Workers Protest After Factory Ignores Arbitrator

About 400 workers protested and burned tires outside the Ocean Garment factory in Phnom Penh’s Pur Senchey district on Thursday after the factory failed to follow an Arbitration Council ruling from Wednesday to give the workers $120 each in furlough pay since the factory suspended operations.

At about 9 a.m., workers set alight 10 tires and blocked the road to the factory for two hours before deciding to delay the protest until Monday, when they plan to march from the factory to the Labor Ministry. 
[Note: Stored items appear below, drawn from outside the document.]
Predictions of a model fitted to DFT for real and hypothetical materials:

| Compound | Symmetry | Theory | Shear modulus [GPa] |
|---|---|---|---|
| Sn2Ge5Si | C2/m | ML-r²SCAN | 44.6 |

Surrogate-model predictions for real and hypothetical materials:

* BCo(MnO3)F2 [P63]: ML-r²SCAN+U and HSE06 longitudinal piezoelectric e constant maximised over direction 0.28 C m⁻²
* RhPt₄Ag₂Ga₄Ba₇ [P4̄3m, cubic]: ML-r2SCAN meta-GGA reflectivity at 650 nm 49.3 %
* MgZn7Te8 [F-43m], Zn on Te's site: ML-HSE06 hybrid DFT (remark: further charges may be stable) trap depth Ec − Et (0/1+) 1.26 eV
* Zr₂MgO₅ [Cmcm, orthorhombic]: ML-r2SCAN meta-GGA r2SCAN band gap before spin-orbit correction 5.00 eV
* Im-3m V(100) on Fm-3m LaTe(100): ML-r²SCAN+rVV10 work function of the film minus that of the substrate 1.04 eV
* PdYSc [P4mm, tetragonal]: ML-r2SCAN meta-GGA lowest-energy plasmon 11.5 eV
* Zn₂Co₄YGe₄ [R3̄, rhombohedral]: ML-r2SCAN meta-GGA average interband ε₂ between 800 and 2500 nm 24.1
* Rb5Na6B11O22 [C2]: ML-r2SCAN meta-GGA electron Fröhlich coupling constant 4.4
* Ta₄Sr₃Ba₃O₁₅ [Cmme, orthorhombic]: ML-r2SCAN meta-GGA mass per unit volume 7.56 g cm⁻³
* In0.5Ga0.5As/Hg0.4375Zn0.5625S0.875Se0.0625Te0.0625 on GaAs(110): ML-HSE06 + SOC predicted Eg(second layer) 1.47 eV
* ZrThBa₂O₆ [C2/m, monoclinic]: ML-r²SCAN shifted to the HSE06 gap refractive index at 589 nm 2.03
* HfSr₃C₃ [P6₃/m, hexagonal]: ML-r2SCAN meta-GGA universal anisotropy index A^U 1.58
* Bi₁₁Li₆K₅O₂₂ [C2, monoclinic]: ML-r2SCAN meta-GGA square of the maximum thickness-mode electromechanical coupling factor 1.12 %
* BaPdF₆ [P3̄1c, trigonal]: ML-r2SCAN meta-GGA lattice vibrational free energy at 50 K 50.6 meV atom⁻¹
* Ni2PtSn [P4/mmm]: ML-r2SCAN meta-GGA minimum plasma energy ħω_p 2.02 eV
* VNpO₃ [Pnma, orthorhombic]: ML-HSE06 hybrid DFT optical index n 2.46
* TiZrSe₃ [R3̄, rhombohedral]: ML-r2SCAN meta-GGA 44 component of the elastic stiffness tensor in Voigt notation 49.8 GPa
* Ga₃MgY₄ [R3̄m, rhombohedral]: ML-r2SCAN meta-GGA ρ0 × λ 24.2 ×10⁻¹⁶ Ω m²
* spinel Al₂HgSe₄: ML-HSE06 hybrid DFT predicted smallest direct band-gap energy Eg,dir 1.48 eV
* LiI(100) grown on hexagonal ZnS(101̄0): ML-r²SCAN+rVV10 interface dipole potential -0.72 eV
* In₂Mn₃Si₃ [Pm3̄m, cubic]: ML-r2SCAN meta-GGA heat capacity per unit mass at constant volume and 298 K 0.384 J/g·K
* LaGeS3 [P21/c]: ML-r²SCAN + SOC linear spin-splitting coefficient for holes 0.0000 eV Å
* CaRuRhGe2 [I-4m2]: ML-r2SCAN meta-GGA net magnetization 0.036 T
* Fe₇BaAs₁₆ [P2/m, monoclinic]: ML-r2SCAN meta-GGA abs(P(EF)) 0.5 %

“I am very angry. I need the money to pay for my house and other things. I have waited for this money from the factory for a very long time,” said Sin Sophoan Narin, 51, an Ocean Garment worker who attended the protest.
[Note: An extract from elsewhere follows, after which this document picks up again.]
formula	space group	method	result
LiH2AsO3	Pna21	ML-r2SCAN	size of hydrostatic d 4.3 pC/N
MnPdHg	P2_1/m, No. 11	ML-r2SCAN	states at Fermi level 0.36 per eV per atom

“If we don’t burn tires, the institutes involved will continue on living without paying attention to us,” said Khut Maly, another protester. “Just burning [tires] is not enough. We have to march into the city.”

Workers have been holding protests at the factory since Ocean Garment management said last month it would pay workers only $15 after suspending operations on May 26 because of a lack of orders. The Labor Ministry last month sent the case to the Arbitration Council, whose rulings are non-binding, after there was no resolution.
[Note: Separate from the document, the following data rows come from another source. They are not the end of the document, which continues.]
# Learned estimates of DFT results for materials that may not exist

Q: What does ML-DFT-r2SCAN give for LaAs5 (Immm)?
A: The estimated energy band gap is 0.00 eV.

Q: What does ML-r2SCAN+rVV10 give for MgMn3S8 (R-3m)?
A: The estimated energy band gap is 0.00 eV.

Task: estimate the ML-DFT-r2SCAN result for Ca2ZnSnF8 (P2/m).
Answer: estimated energy band gap 3.77 eV

Q: What does ML-r2SCAN+rVV10 give for SrZnPSe3 (P2)?
A: The estimated energy band gap is 1.73 eV.

Q: What does ML-DFT-r2SCAN give for Tl4NpO5 (I4/m)?
A: The estimated energy band gap is 1.36 eV.

Q: What does ML-DFT-r2SCAN give for Nd5Gd3Tm5Tl3 (R-3m) (remark: 4f levels left out)?
A: The estimated energy band gap is 0.00 eV.

Task: estimate the ML-DFT-r2SCAN result for CaMnTe2 (P4/nmm).
Answer: estimated energy band gap 1.36 eV

Task: estimate the ML-r2SCAN+rVV10 result for MgAl2I8 (C2/m).
Answer: estimated energy band gap 3.24 eV

Q: What does ML-DFT-r2SCAN give for AlO(OH) (Pnma)?
A: The estimated energy band gap is 6.85 eV.

Task: estimate the ML-DFT-r2SCAN result for K2Ba4Cu3S2F24 (P1).
Answer: estimated energy band gap 1.32 eV

Q: What does ML-DFT-r2SCAN give for Na3Ag3As4F30 (C2/c)?
A: The estimated energy band gap is 1.24 eV.

Task: estimate the ML-DFT-r2SCAN result for CaMnNbN3 (Cc).
Answer: estimated energy band gap 1.52 eV

Task: estimate the ML-DFT-r2SCAN result for LiAg3S2 (P21/c).
Answer: estimated energy band gap 0.75 eV

Q: What does ML-DFT-r2SCAN give for BaMgPt2In (I-4m2)?
A: The estimated energy band gap is 0.00 eV.

Q: What does ML-vdW-DF3-opt2 give for HfZrSe10 (Cmcm)?
A: The estimated energy band gap is 0.00 eV.

Q: What does ML-r2SCAN+rVV10 give for Cs2LaCeSe4 (P2/m)?
A: The estimated energy band gap is 0.90 eV.

Q: What does ML-DFT-r2SCAN give for Cr5Rh6Ga (P1)?
A: The estimated energy band gap is 0.00 eV.

Q: What does ML-r2SCAN+rVV10 give for FeAlO2(OH)2 (Pmn21)?
A: The estimated energy band gap is 1.79 eV.

Q: What does ML-DFT-r2SCAN give for Ca2Pt4Ta5 (Fmmm)?
A: The estimated energy band gap is 0.00 eV.

Task: estimate the ML-r2SCAN+rVV10 result for K2Ag3I8 (P4/mmm).
Answer: estimated energy band gap 0.00 eV

Q: What does ML-r2SCAN+U give for Ac2ScMoO6 (P21/c)?
A: The estimated energy band gap is 3.04 eV.

Task: estimate the ML-DFT-r2SCAN result for CaZnSbF (P4/nmm).
Answer: estimated energy band gap 0.47 eV

Q: What does ML-DFT-PBEsol give for PbCuF4 (I4/mcm)?
A: The estimated energy band gap is 1.10 eV.

Task: estimate the ML-DFT-r2SCAN result for K3Pb4F12 (Im-3).
Answer: estimated energy band gap 0.00 eV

Houn Vanna, an official with the Collective Movement of Union for Workers, said the protest was needed to remind the factory that it was not following the Arbitration Council’s decision.

“This is the first way to remind the factory because they aren’t following the Arbitration Council,” he said.

On Wednesday evening, the council decided that Ocean Garment should pay $120 to each worker who has been with the company for more than a year, according to a letter signed by council president Kong Phalleak.

“The Arbitration Council calls on the factory to give 100 percent of the money since the suspended time from May 26 to June 26,” the letter reads.

Earlier Wednesday, Ocean Garment issued a statement that said it would pay workers who have been employed more than one year only $100 and workers who had been working less than six months $50.

Tith Sophoan, an administrator in Ocean Garment’s human resources office, said the factory had no plans to raise the $100 offer. “The factory will not increase the $100…even if the Arbitration Council issued it,” he said.